- Ramirez & Co., RBC join senior general obligaton bond group
- Demotion comes after Morgan Stanley cut 25% of bond staff
New York City cut Morgan Stanley from the ranks of its senior general obligation and Transitional Finance Authority bond underwriters, while elevating Samuel A. Ramirez & Co. and Royal Bank of Canada.
New York, one of the largest issuers of municipal bonds in the $3.7 trillion market, plans to issue about $14 billion of general-obligation bonds and $15.2 billion of Transitional Finance Authority debt in the next four fiscal years, according to the city’s financial plan.
The Transitional Finance Authority was created in 1997 to circumvent limits on New York City general-obligation bond sales. State law doesn’t allow it to file for bankruptcy and they are backed by the city’s income tax, and if needed, its sales tax.
Morgan Stanley’s demotion comes five months after the eliminated about 25 percent of it’s fixed-income staff. The investment bank is included as a senior co-manager for the city’s GO and TFA debt.
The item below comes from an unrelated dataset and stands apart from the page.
First-principles data

Within r2SCAN+rVV10, the (102) face of copper mercury aluminum telluride CuHg2AlTe4 (space group I-4) is found to have a surface energy of 0.40 J m⁻². Within Boltzmann equation in the hybrid HSE06, CuGeSiP3 (space group Cm) is found to have a HSE06 BTE fraction of phonon thermal conductivity arising from intermode tunneling at 300 K of 0.25 %, a κL anisotropy (max/min) at 300 K from the HSE06 phonon BTE of 1.60, a smallest eigenvalue of κ_lat (HSE06, phonon BTE, T = 300 K) of 20.72 W/mK, a mean relative phonon linewidth at 300 K (BTE, HSE06) of 0.80 % and a Tr(κph)/3 at 300 K at the HSE06 level of 26.1 W/mK. LaGaTeO6 (space group P312) was studied in r²SCAN, where its theoretical density equals 5.96 g/cm³, its formation energy with respect to competing phases equals -32 meV atom⁻¹ and its crystal binding energy relative to isolated atoms equals 5.14 eV atom⁻¹. Within r2SCAN+rVV10, the lead telluride PbTe3 (space group P21/m) is found to have a volume of 35.7 A^3/atom. La3SiN (space group Pnma) was studied in PBEsol, where its theoretical density equals 6.31 g/cm³, its formation energy with respect to competing phases equals 26 meV atom⁻¹ and its N(EF) equals 0.86 per eV per atom. Within r2SCAN+U, LaMnSbO6 (space group P312) is found to have a shear modulus μ of 61 GPa and a Young's modulus of elasticity of 161 GPa. Within G0W0 with spin-orbit coupling, the lead titanium oxide Pb2Ti3O8 (space group C2/m) is found to have a calculated band gap of 3.14 eV. tribasic sodium phosphate (space group Pmn21) was studied in r²SCAN, where its high-frequency dielectric constant equals 2.17, its lowest optical phonon frequency at Γ equals 76 cm^-1, its highest Γ-point phonon frequency including LO–TO splitting equals 1101 cm^-1 and its mean infrared-active phonon frequency equals 268 cm^-1. Within r²SCAN, La5CoIn2 intermetallic (space group Pbam) is found to have an incompressibility of 40 GPa. Within r²SCAN, the uranium nickel silicide U2Ni3Si6 (space group Cmmm) is found to have an incompressibility of 140 GPa. palladium silicide (space group I4/mmm) was studied in r²SCAN, where its calculated band gap equals 0.00 eV. Measurements on Pd2Si (P-62m) find a band gap of 0 eV (a metal, no gap). Within r2SCAN+U, NiMnIn2O6 (space group P21/c) is found to have a formation energy per atom of -1.75 eV atom⁻¹. Within r²SCAN, SrInBi intermetallic (space group Pnma) is found to have an incompressibility of 29 GPa. Li3Mg4Zn2 intermetallic (space group P-3m1) was studied in Meep, on r2SCAN, where its 365 nm extinction ratio as a wire-grid polarizer equals 24.7 dB and its wire-grid polarizer transmittance at 365 nm equals 78 %. Zn2SnSiP4 (space group I-4) was studied in r²SCAN, where its volume equals 20.7 A^3/atom. Within PBEsol, the yttrium aluminum oxide Y5Al2O2 (space group Imma) is found to have an incompressibility of 75 GPa. Rb3AuSn4 intermetallic (space group Pmmn) was studied in r2SCAN+rVV10, where its lattice thermal conductivity κa at 300 K from r2SCAN BTE calculations equals 0.37 W/mK, its lattice thermal cond. κ_latt ∥ b (T = 300 K, r2SCAN, Boltzmann eq.) equals 0.34 W/mK, its lattice thermal conductivity along the c axis at 300 K (BTE, r2SCAN) equals 0.87 W/mK, its r2SCAN BTE mean free path Λ50 at 50% thermal conductivity accumulation at 300 K equals 15.8 nm, its Tr(κL)/3 of the isotopically pure material at 300 K (BTE, r2SCAN functional) equals 0.53 W/mK and its Γ_4ph/Γ_total of heat-carrying phonons (r2SCAN+vdW, 300 K) equals 15.9 %. Within r2SCAN+rVV10, sulvanite copper niobium selenide is found to have an incompressibility of 42 GPa. the bismuth rhodium sulfide BiRhS (space group P213) was studied in r²SCAN, where its ε∞ (r2SCAN) equals 24.58. Co3P (space group I-4) was studied in r²SCAN, where its net spin moment equals 0.94 μB/atom. The (10-1) surface of Ru2GeP (space group P21/m) was studied in r²SCAN, where its surface energy equals 1.75 J m⁻². Within PET-MAD, anharmonic (SCPH), static frequency at 300 K, on a structure that the potential relaxed and DFT didn't, auric sulfide (space group Fdd2) (temperature: 300) is found to have a lowest static optical phonon frequency at Γ (SCPH, ML potential, 300 K) of 10 cm^-1. the manganese palladium gallium antimonide Mn2Pd4GaSb (space group R-3m) was studied in r²SCAN, where its site magnetic moment (max.) equals 4.13 Bohr magnetons, its magnetization equals 0.83 T, its magnitude of the spin polarisation P at the Fermi energy equals 20 % and its energy by which FM order is favored over the best competing order equals 35 meV per magnetic atom. the magnesium mercury telluride Mg3HgTe4 (space group P-43m) was studied in r2SCAN with spin-orbit coupling, where its valley splitting at the valence band maximum (r2SCAN) equals 0.000 meV.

Mark Lake, a spokesman for Morgan Stanley, declined comment. Carol Kostik, deputy comptroller for public finance, wasn’t immediately available for comment, a spokesman said. New York City Mayor Bill de Blasio’s office didn’t immediately respond to a request for comment.
"Ramirez is thrilled to be added to the GO and TFA syndicate," said Ramirez president and chief executive officer Samuel A. Ramirez. “We are honored to serve the City and we look forward to continuing our work with them for many years."
“We are delighted to be selected. We appreciate the confidence shown in our firm by the City of New York,” said John Puig, Managing Director and Co-Head of the New York Municipal Finance Group for RBC.
In addition to Samuel A. Ramirez and RBC, the city’s senior GO and TFA bond managers include Bank of America Merrill Lynch, Siebert Brandford Shank & Co., Goldman Sachs Group Inc. Jefferies Group LLC, Wells Fargo Corp., Citigroup Inc., JPMorgan Chase & Co. and Loop Capital Markets LLC.
Cities and states typically pick new underwriting groups every few years to spur competition and respond to staff changes at investment banks. The underwriting group, or syndicate, announced by New York Thursday replaces one set up in December 2012.